Quote:
Originally Posted by tyler_cracker
not entirely sure what you mean, but there are a few ways "un-ordered arguments" can be useful:
- being able to just throw a dictionary of name-value pairs at a function instead of remembering "ok it wants foo, bar, baz... or is it foo, baz, bar?"
- being able to leave out args you don't care about/don't know about. handy for lots of things, though i'll admit i don't have a great use case for doing this with a lambda -- probably because i don't do a lot of functional programming in python.
And here I thought functools suggested functional programming tools.
<-- Tail call recursion fail, obv?
This is all good answers, but I guess I'm too amateur to see how it is helpful outside of command-line usage, whether you are talking about a named or anon function. Just seems sloppy to think you would need a function that takes so many arguments you can't conceivably run a program without making something out-of-order. Inside a program, I wouldn't want to do this trick, since I can already see it turning into a massive bug unless there is a comment that says: "hey, these are out of order, go look at file xyz to see what the issue is..." or maybe you have the offending function copy/pasted in the comment area, but that's just my initial impression.

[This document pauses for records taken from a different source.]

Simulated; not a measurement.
{"formula": "Ti6PdGe", "space_group": "Pm-3", "property": "orbital make-up of the electronic states", "method": {"name": "r²SCAN, with Löwdin's projections of the states", "program": "our DFT code", "known_error": "In our tests on 61 crystals, our DFT code and VASP agreed within 0.05 eV on a centre and 1 point on a share nine times in ten, but another choice of orbitals often changes a share by 10 to 60% of itself, and typically moves a centre by 0.1 eV, or by 0.3 for an early metal's d and 0.7 for a metal's p."}, "notes": ["Our DFT code projects the states on free atoms' orbitals, made orthogonal by Löwdin's method, and our own script averages over energy, so counts and shares are approximate.", "A shell's centre is the mean energy of the middle 80% of its filled states, over all its element's atoms, and its marks are the means around their 10% and 90% points. Its count includes its share of the bonds, so a formally empty shell has one too.", "Energies are from the Fermi level, and states are counted down to −12 eV, or −17 for Ti 3d, Ge 4s and Ge 4p. A shell may have gaps between its marks, so its centre is a mean and needn't be a level. Weight in a distant band can pull a mark far out, and the centre too.", "Densities of states are of both spins, and are converged to about 5%, except beside narrow peaks and in dips. Those at the Fermi level are averaged over about 0.1 eV, so beside a steep edge they take in its tail.", "The rest of the states lies in shells that aren't named, such as most elements' outer s, or in no orbital, as between the atoms. Most metals' empty p shells aren't projected on, so their neighbours' counts and shares take in part of that weight."], "caution": "The crystal's structure or ground state is in some doubt; see the notes after the results.", "structure": {"cell": {"a": 5.038}, "sites": [["Ti", "6f", 0.2462, 0, 0.5], ["Pd", "1a", 0, 0, 0], ["Ge", "1b", 0.5, 0.5, 0.5]], "relaxed_in": "r²SCAN", "starting_structure": "a calculated one from the Alexandria database"}, "values": {"filled_shells": {"Ti 3d": {"electrons_per_atom": 3.0, "centre_eV": -1.18, "lower_mark_eV": -3.7, "upper_mark_eV": -0.2}, "Pd 4d": {"electrons_per_atom": 9.1, "centre_eV": -3.89, "lower_mark_eV": -4.3, "upper_mark_eV": -2.7}, "Ge 4s": {"electrons_per_atom": 1.4, "centre_eV": -9.29, "lower_mark_eV": -9.6, "upper_mark_eV": -6.3}, "Ge 4p": {"electrons_per_atom": 3.3, "centre_eV": -3.23, "lower_mark_eV": -4.8, "upper_mark_eV": -1.4}}, "states_at_the_fermi_level_per_eV_per_atom": 1.07, "mean_states_per_eV_per_atom_in_ranges_from_the_fermi_level": {"−1.5 to 0 eV": 1.25, "−0.3 to 0 eV": 1.38, "0 to 0.3 eV": 0.69, "0 to 1.5 eV": 1.0}, "shares_at_the_fermi_level_percent": {"Ti 3d": 85, "Ge 4p": 2, "Pd 4d": 2, "the rest": 11}, "states_at_the_fermi_level_per_eV_per_atom_of_its_element": {"Ti 3d": 1.22, "Pd 4d": 0.13, "Ge 4s": 0.014, "Ge 4p": 0.18}}, "ground_state": {"method": "r²SCAN", "program": "our DFT code", "energy_above_hull_meV_per_atom": 21, "magnetic_order": "ferromagnetic", "kind_of_order_is_decided_in_this_method": false}, "notes_on_the_results": {"notes": ["Within 1.5 eV of the Fermi level the density of states, per eV and atom and averaged over about 0.1 eV, is highest (1.74) at −0.35 eV. It stays above half of that from −1.18 to +0.08 eV. Within 1.5 eV of the Fermi level it is lowest (0.50) at the upper end of that range.", "The remaining notes are on the crystal's structure and ground state.", "The magnetic order is undecided, since the lowest states are too close to rank with confidence. DFT often gives a metal weak moments that the real one lacks, so this one's may not be real."]}, "run_times": {"this_property": ["Our DFT code, r²SCAN single point with density of states, 2 runs (8 atoms, 13×13×13 k-mesh for the density of states, spin-polarised): 21 s (7×7×7 k-mesh) and 33 s (11×11×11 k-mesh) on 16 vCPUs (AMD EPYC)."]}}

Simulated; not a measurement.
{"formula": "Zr3Zn2In", "space_group": "P4/mmm", "property": "Bader charges", "method": {"name": "r²SCAN, with Bader's analysis of the density", "program": "our DFT code", "known_error": "In our tests on over 100 crystals, our DFT code's and VASP's mean charges of an element differed by 0.01 e in the median, and by about 0.3 e at most, in perchlorates, where our DFT code's match a calculation with all the electrons."}, "notes": ["Sites are numbered by element in the order of the structure's list, and are given only where an element's atoms differ by 0.05 e or more.", "A Bader charge is not an oxidation state: in a salt it's usually smaller, and in an alloy it also counts how the atoms share the space.", "Our own script averages the atoms' charges, and gives any maximum of the density on a bond between two like atoms of a non-metal or metalloid to those atoms.", "Electrons between the atoms, as in an electride, count as an atom's unless the density has a maximum there."], "values": {"mean_charges_e": {"Zr": 0.99, "Zn": -1.06, "In": -0.86}, "charges_of_unlike_sites_e": {"Zr1": 1.06, "Zr2": 0.96}, "mean_basin_volumes_Å3": {"Zr": 17.4, "Zn": 20.0, "In": 25.2}}, "structure": {"cell": {"a": 3.138, "c": 11.892}, "sites": [["Zr", "1a", 0, 0, 0], ["Zr", "2g", 0, 0, 0.3142], ["Zn", "2h", 0.5, 0.5, 0.1575], ["In", "1d", 0.5, 0.5, 0.5]], "relaxed_in": "r²SCAN", "starting_structure": "a calculated one from the Alexandria database"}, "ground_state": {"method": "r²SCAN", "program": "our DFT code", "energy_above_hull_meV_per_atom": 39, "magnetic_order": "none"}, "run_times": {"this_property": ["Our DFT code, r²SCAN single point with Bader charges (6 atoms, 726 k-points): 15 s on 4 vCPUs (AMD EPYC)."]}}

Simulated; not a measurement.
{"formula": "WMnIr2", "space_group": "I4/mmm", "property": "plasma frequency and Fermi velocity", "method": {"name": "r²SCAN", "program": "The DFT code and BoltzTraP2 26.3.1", "known_error": "In our tests on 28 metals, its plasma frequencies missed the measured ones by 13% in the median and were mostly too high, most of all in the magnets Fe and FeSn, at 1.7 and 2.6 times the measured."}, "notes": ["BoltzTraP2 interpolated the bands from 440 irreducible k-points. The sums over the Fermi surface are at 300 K, without spin–orbit coupling. The plasma frequency is Drude's, unscreened. All electrons are taken to have one mean free path λ, which isn't calculated. Correlations that make electrons heavier are left out.", "These are the figures of the magnetic order that is given, and can change much with that order.", "The remaining notes are on the crystal's structure and ground state.", "r²SCAN can give a metal moments that are too large, or that the real one lacks, and can choose the wrong order."], "structure": {"cell": {"a": 3.904, "c": 7.493}, "sites": [["W", "2a", 0, 0, 0], ["Mn", "2b", 0, 0, 0.5], ["Ir", "4d", 0, 0.5, 0.25]], "relaxed_in": "r²SCAN", "starting_structure": "a calculated one from the Alexandria database"}, "values": {"plasma_frequency_eV": 4.56, "rms_fermi_velocity_1e5_m_per_s": 4.21, "resistivity_times_mean_free_path_1e-16_ohm_m2": 10.8, "lowest_plasma_frequency_eV": 3.99, "highest_plasma_frequency_eV": 4.82, "resistivity_times_mean_free_path_along_best_axis_1e-16_ohm_m2": 9.82, "resistivity_times_mean_free_path_along_worst_axis_1e-16_ohm_m2": 13.5}, "ground_state": {"method": "r²SCAN", "program": "dft", "energy_above_hull_meV_per_atom": 56, "magnetic_order": "antiferromagnetic"}, "notes_on_the_results": {"notes": ["The plasma frequency is 4.82 eV in the ab plane and 3.99 along c, with a root mean square of 4.56. On their own k-mesh, these sums have 0.64 states per eV and atom at the Fermi level.", "The resistivity times λ is 9.82 × 10⁻¹⁶ Ω m² in the ab plane and 13.5 along c, with a harmonic mean of 10.8."]}, "run_times": {"this_property": ["r²SCAN single point with band energies, 5 runs (8 atoms, 1,728 k-points, spin-polarised): from 23 s (bands at 75 k-points) to 61 s (bands at 440 k-points) on 16 vCPUs (Intel Xeon), summing to 3.4 min.", "BoltzTraP2, band interpolation and Boltzmann transport, 3 runs (8 atoms): from 10 s (18 bands, 75 irreducible k-points) to 20 s (22 bands, 175 irreducible k-points) on 4 vCPUs (AMD EPYC), summing to 45 s.", "Together these used 57 vCPU-minutes."]}}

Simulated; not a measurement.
{"formula": "Nb5Ge3", "space_group": "I4/mcm", "property": "relaxed structure and ground state", "method": {"name": "PBE", "program": "dft", "in_general": "The crystal is relaxed with density functional theory in a plane-wave PAW code, using PBE, a GGA functional, with spin. DFT starts from a learned potential's guess (PET-MAD or PET-OMat) where that lies near the starting structure, and from the starting structure too where the guess goes far. A few collinear magnetic orders are tried wherever a moment survives, and the relaxation keeps the starting symmetry unless such an order lowers it. All this is at 0 K, for perfectly ordered crystals, without zero-point energy, spin–orbit coupling, a Hubbard U or long-range dispersion forces."}, "values": {"volume_Å3_per_atom": 16.85, "density_g_per_cm3": 8.41, "formation_energy_eV_per_atom": -0.488, "band_gap_eV": 0.0, "magnetic_order": "none"}, "structure": {"cell": {"a": 10.219, "c": 5.163}, "sites": [["Nb", "4b", 0, 0.5, 0.25], ["Nb", "16k", 0.0757, 0.2225, 0], ["Ge", "4a", 0, 0, 0.25], ["Ge", "8h", 0.1656, 0.6656, 0]], "relaxed_in": "PBE", "starting_structure": "a calculated one from the Materials Project", "before_relaxation": {"space_group": "I4/mcm", "cell": {"a": 10.213, "c": 5.162}, "sites": [["Nb", "4b", 0, 0.5, 0.25], ["Nb", "16k", 0.0757, 0.2223, 0], ["Ge", "4a", 0, 0, 0.25], ["Ge", "8h", 0.1652, 0.6652, 0]]}}, "notes_on_the_results": {"notes": ["Relaxed Nb₅Ge₃: space group I4/mcm, 16 atoms in the primitive cell, 16.85 Å³ per atom, 8.41 g/cm³", "Neighbours: Nb1 has 10 Nb (2 at 2.58 and 8 at 3.21 Å) and 4 Ge at 2.72 Å. Nb2 has 6 Ge at 2.71 to 2.97 Å and 9 Nb at 2.92 to 3.40 Å. Ge1 has 2 Ge at 2.58 Å and 8 Nb at 2.73 Å. Ge2 has 10 Nb (2 at 2.71, 4 at 2.72 and 4 at 2.97 Å).", "Formation energy: −0.488 eV per atom, from bcc Nb (space group Im-3m) and Ge (space group Fd-3m).", "Magnetism: no moments. No lower state came from starting with parallel spins.", "Band gap (PBE): none, so it is a metal. The density of states at the Fermi level, averaged over about 0.1 eV, is 0.49 per eV per atom."]}, "run_times": {"this_calculation": ["PBE single point, 5 runs (16 atoms): from 7 s (45 k-points, spin-polarised) to 21 s (320 k-points) on 4 vCPUs (AMD EPYC), summing to 74 s.", "PBE relaxation (16 atoms, 160 k-points, 5 steps): 20 s on 16 vCPUs (Intel Xeon).", "PBE single point with band energies (16 atoms, 160 k-points, bands at 129 k-points): 9 s on 16 vCPUs (AMD EPYC).", "Together these used 13 vCPU-minutes."]}}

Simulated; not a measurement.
{"formula": "Co8O2(TeO6)(AsO4)2", "space_group": "P2_1/c", "property": "a calculation that gave no result", "of": {"calculation": "the dielectric response"}, "method": {"name": "the dielectric response, for the crystal as relaxed in r²SCAN+U (U = 2.3 eV on Co)", "program": "dft"}, "notes": ["Perturbation theory here doesn't take r²SCAN+U with spin. So this calculation moves atoms for the vibrations and the Born charges, and takes the electronic permittivity from HSE06, or failing that from PBEsol. It also repeats the whole in PBEsol, for comparison.", "The remaining notes are on the crystal's structure and ground state.", "The crystal's structure is within 0.1 Å of space group Cmce.", "In our tests on oxides, the gap in r²SCAN with a U missed measured ones by 0.5 eV on average, and was about as often too wide as too narrow.", "r²SCAN+U can choose the wrong magnetic order, or give one to a crystal that really has none.", "With a U, an order of the d orbitals can distort a crystal far more than it really does."], "structure": {"cell": {"a": 12.238, "b": 8.494, "c": 6.033, "beta": 104.05}, "sites": [["Co", "4e", 0.1153, 0.1268, 0.555], ["Co", "4e", 0.1494, 0.7458, 0.3229], ["Co", "4e", 0.2721, 0.0272, 0.1353], ["Co", "4e", 0.3877, 0.7497, 0.9419], ["As", "4e", 0.3797, 0.1086, 0.6882], ["Te", "2a", 0, 0, 0], ["O", "4e", 0.0172, 0.7274, 0.5099], ["O", "4e", 0.1165, 0.0041, 0.8333], ["O", "4e", 0.1186, 0.0063, 0.2777], ["O", "4e", 0.2619, 0.7181, 0.6285], ["O", "4e", 0.2632, 0.23, 0.6297], ["O", "4e", 0.3717, 0.5054, 0.4127], ["O", "4e", 0.3729, 0.505, 0.9561], ["O", "4e", 0.4929, 0.2273, 0.7467]], "relaxed_in": "r²SCAN+U (U = 2.3 eV on Co)", "starting_structure": "a measured one from the Crystallography Open Database"}, "ground_state": {"method": "r²SCAN+U", "program": "dft", "energy_above_hull_meV_per_atom": 0, "magnetic_order": "antiferromagnetic"}, "notes_on_the_results": {"notes": ["It was stopped before it finished.", "The remaining notes are on the crystal's structure and ground state.", "The crystal's relaxation began in space group Cmce with 54 atoms in the primitive cell, and didn't keep that symmetry."]}, "run_times": {"this_calculation": ["r²SCAN+U finite-difference Γ-point phonons with their ground state, unfinished (54 atoms, 30 k-points, spin-polarised): 5.0 h on 16 vCPUs (Intel Xeon)."]}}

When I read "out of order arguments," it sounds like there is an issue with a function trying to take way too many arguments to work on many different things and perhaps the function arguments aren't semantic, which I would think is going to be necessary if you have a function with so many arguments it can become confusing. I'm not saying there should be maximum amount of arguments as a rule per se, and there are times I would be able to appreciate this feature during debugging.
I'll admit that there a few issues with my logic.
don't get me wrong, I do use stuff like:
def myFun(one=1, two=2, three=3): pass
myFun(one=4)
Well, not THAT, of course...
Quote:
Originally Posted by Xhad
What does lambda have to do with unordered arguments?
Code:
def foo(a, b):
return (a,b)
>> foo(b=3, a=4)
(4, 3)
>> foo(**{'b': 4, 'a': 3})
(3, 4)
Sorry, I wasn't clear. According to this, functools.partial does not accept out-of-order arguments, whereas lambda does, but that should be true when you consider lambda an anonymous function:
http://stackoverflow.com/questions/5...tion-vs-lambda
Some more links I found on front page of [everyone's favorite search engine]:
http://stackoverflow.com/questions/3...tial-necessary
funny how this one seques into itertools and then how to use lambda and functools:
http://stackoverflow.com/questions/2...ilter-function
Anyways, all of this makes me exited to look into functools.